Taiwan’s most unpredictable election in two decades has been fought against a background of dangerous deterioration in the US–China relationship, making the outcome hugely consequential not just for the people of Taiwan, but for the entire world. But the competing binaries around which the campaign has been waged—democracy vs autocracy and war vs peace—may do more to obscure than clarify the meaning of the contest and its outcome.
Quincy Institute held a discussion with three experts on Taiwanese politics and its position in US–China contention, offering a careful dissection of the election results and their significance. Shelley Rigger, Vice President for Academic Affairs and Dean of Faculty and Brown Professor of Asian Politics at Davidson College, had just returned from Taiwan after monitoring the election on the ground. She was be joined by Steven M. Goldstein, an associate at the Fairback Center for Chinese Studies and director of the Taiwan Studies Workshop at Harvard University, and Michael D. Swaine, senior research fellow at the Quincy Institute. Kelley Beaucar Vlahos, Editorial Director of Responsible Statecraft and Senior Advisor at the Quincy Institute, moderated the panel.
Shelley Rigger is the Vice President for Academic Affairs and Dean of Faculty and Brown Professor of Asian Politics at Davidson College. Her research and writing focuses on Taiwanese politics and on the relationships among the United States, the People’s Republic of China, and Taiwan. Shelley has written several books on Taiwan, including her most recent, "The Tiger Leading the Dragon: How Taiwan Propelled China’s Economic Rise" (2021).
Steven M. Goldstein is an Associate of the Fairbank Center and the director of the Taiwan Studies Workshop at Harvard University. He previously was the Sophia Smith Professor of Government at Smith College from 1968 to 2016. Goldstein’s research interest has been largely related to issues of Chinese domestic and foreign policy. His current research focus is on the relations between the mainland and Taiwan as well as the evolution of U.S.-Taiwan relations.

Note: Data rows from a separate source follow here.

H2S adsorbed on the clean adatom–rest-atom reconstructed Ge(111)-(2×2) surface, molecular adsorption, coverage 0.60 nm⁻²
functional: r2SCAN+rVV10
remark: at best metastable, as a reacted form is lower in r2SCAN+rVV10
shortest nonbonded S···Ge distance between adsorbate S and surface Ge: 3.71 angstrom
largest Δd(S-H) on adsorption: 0.003 angstrom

DFT results

crystal  space group  functional  result
tetragonal Hf3Fe2Pd  P4/mmm, tetragonal  r²SCAN  magnetic moment at the Fe site 1.51 Bohr magnetons; magnetic moment at the Pd site 0.06 Bohr magnetons
tetragonal Ca2PdAu  P4/mmm, tetragonal  r²SCAN  unscreened free-carrier plasma energy ħω_p 5.53 eV; smallest principal value of unscreened ħω_p 5.37 eV; lowest volume plasmon energy Ep 10.58 eV; −ε1/ε2 at 633 nm 1.1; solar absorptance of an opaque sample 31 %; visible light transmittance of a 10 nm film 47 %
Zr2(PO4)2(SeO4)  Cc  r2SCAN with spin–orbit coupling  spin splitting of the valence band 0.00 meV; conduction-band spin splitting 0.00 meV
orthorhombic LaMgPdZn2  Imm2, orthorhombic  r²SCAN  imaginary part of the interband dielectric function at 0.5 eV 84; imaginary part of the interband dielectric function at 0.75 eV 49; imaginary part of the interband dielectric function at 1 eV 42; imaginary part of the interband dielectric function at 1.25 eV 31; imaginary part of the interband dielectric function at 1.5 eV 19; imaginary part of the interband dielectric function at 2 eV 15
hexagonal Cu2Ge  P-62m, hexagonal  r²SCAN  electronic DOS at the Fermi energy 0.27 per eV per atom
orthorhombic Bi2NiTeO8  Cmmm, orthorhombic  r2SCAN+U  computed VBM–CBM gap 0.0 eV
Mn2Co4GaSn  R-3m  r²SCAN  single-crystal elastic constant C11 330 GPa; single-crystal elastic constant C12 109 GPa; single-crystal elastic constant C13 86.1 GPa; single-crystal elastic constant C33 354 GPa; single-crystal elastic constant C44 82.2 GPa; single-crystal elastic constant C14 -38.5 GPa
Cu2FeSnSe4  I-42m  r²SCAN  Fe spin moment magnitude (with SOC) 3.29 Bohr magnetons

DFT results

* Ga2CuMg3Gd3 (P-62m, no. 189): r²SCAN average Bader volume of Gd 21.0 Å^3, average Bader volume of Mg 8.8 Å^3, average Bader volume of Cu 40.2 Å^3, average Bader volume of Ga 36.6 Å^3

Task: estimate the rev-vdW-DF2 result for a bilayer of α-In2Se3 (fourfold side down) on α-In2Se3 (fourfold side up) midway between AcBbA BcCaB and AcBbA CaAbC stacking (under a vertical pressure of 8 GPa, sites lettered from the bottom, anions in capitals) (remark: not checked against measurements; a layer's own planes slip at some shifts, so it may keep its form only by symmetry; the stacking is a saddle in r2SCAN+rVV10 once the layers' own planes may shear; sensitive to the choice of valence shells).
Answer: energy (enthalpy) relative to AcBbA BcCaB stacking 93.00 meV per unit cell and interlayer spacing between the facing atomic planes 2.453 Å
Simulation summary

K2BiPaO6 (space group #216), neutral O vacancy defect
functional: r2SCAN
vacancy-induced change in total magnetic moment: 0.00 μ_B

LiTl3Ag2Mg2Hg2S10 (space group C222), neutral Ag vacancy
functional: r2SCAN
vacancy-induced change in total magnetic moment: 0.00 μ_B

Simulation summary

According to r²SCAN+rVV10+SOC, a S atom occupying a Te lattice site (S_Te) (8-fold site) in Y7Co2Te2 (space group Imm2) (site fraction 1/6) has a density of states within about 0.4 eV of the Fermi level of 0.840 states/eV per atom.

Michael D. Swaine, a Senior Research Fellow at QI’s East Asia program, is one of the most prominent American scholars of Chinese security studies. He comes to QI from Carnegie Endowment for International Peace, where he worked for nearly twenty years as a senior fellow specializing in Chinese defense and foreign policy, U.S.-China relations, and East Asian international relations. Swaine served as a senior policy analyst at the RAND Corporation.
Kelley Beaucar Vlahos is a senior advisor at the Quincy Institute and editorial director of its online magazine, Responsible Statecraft. Previously she served as executive editor managing editor, and longtime foreign policy/national security writer at the American Conservative magazine. She also spent 15 years as an online political reporter for Fox News.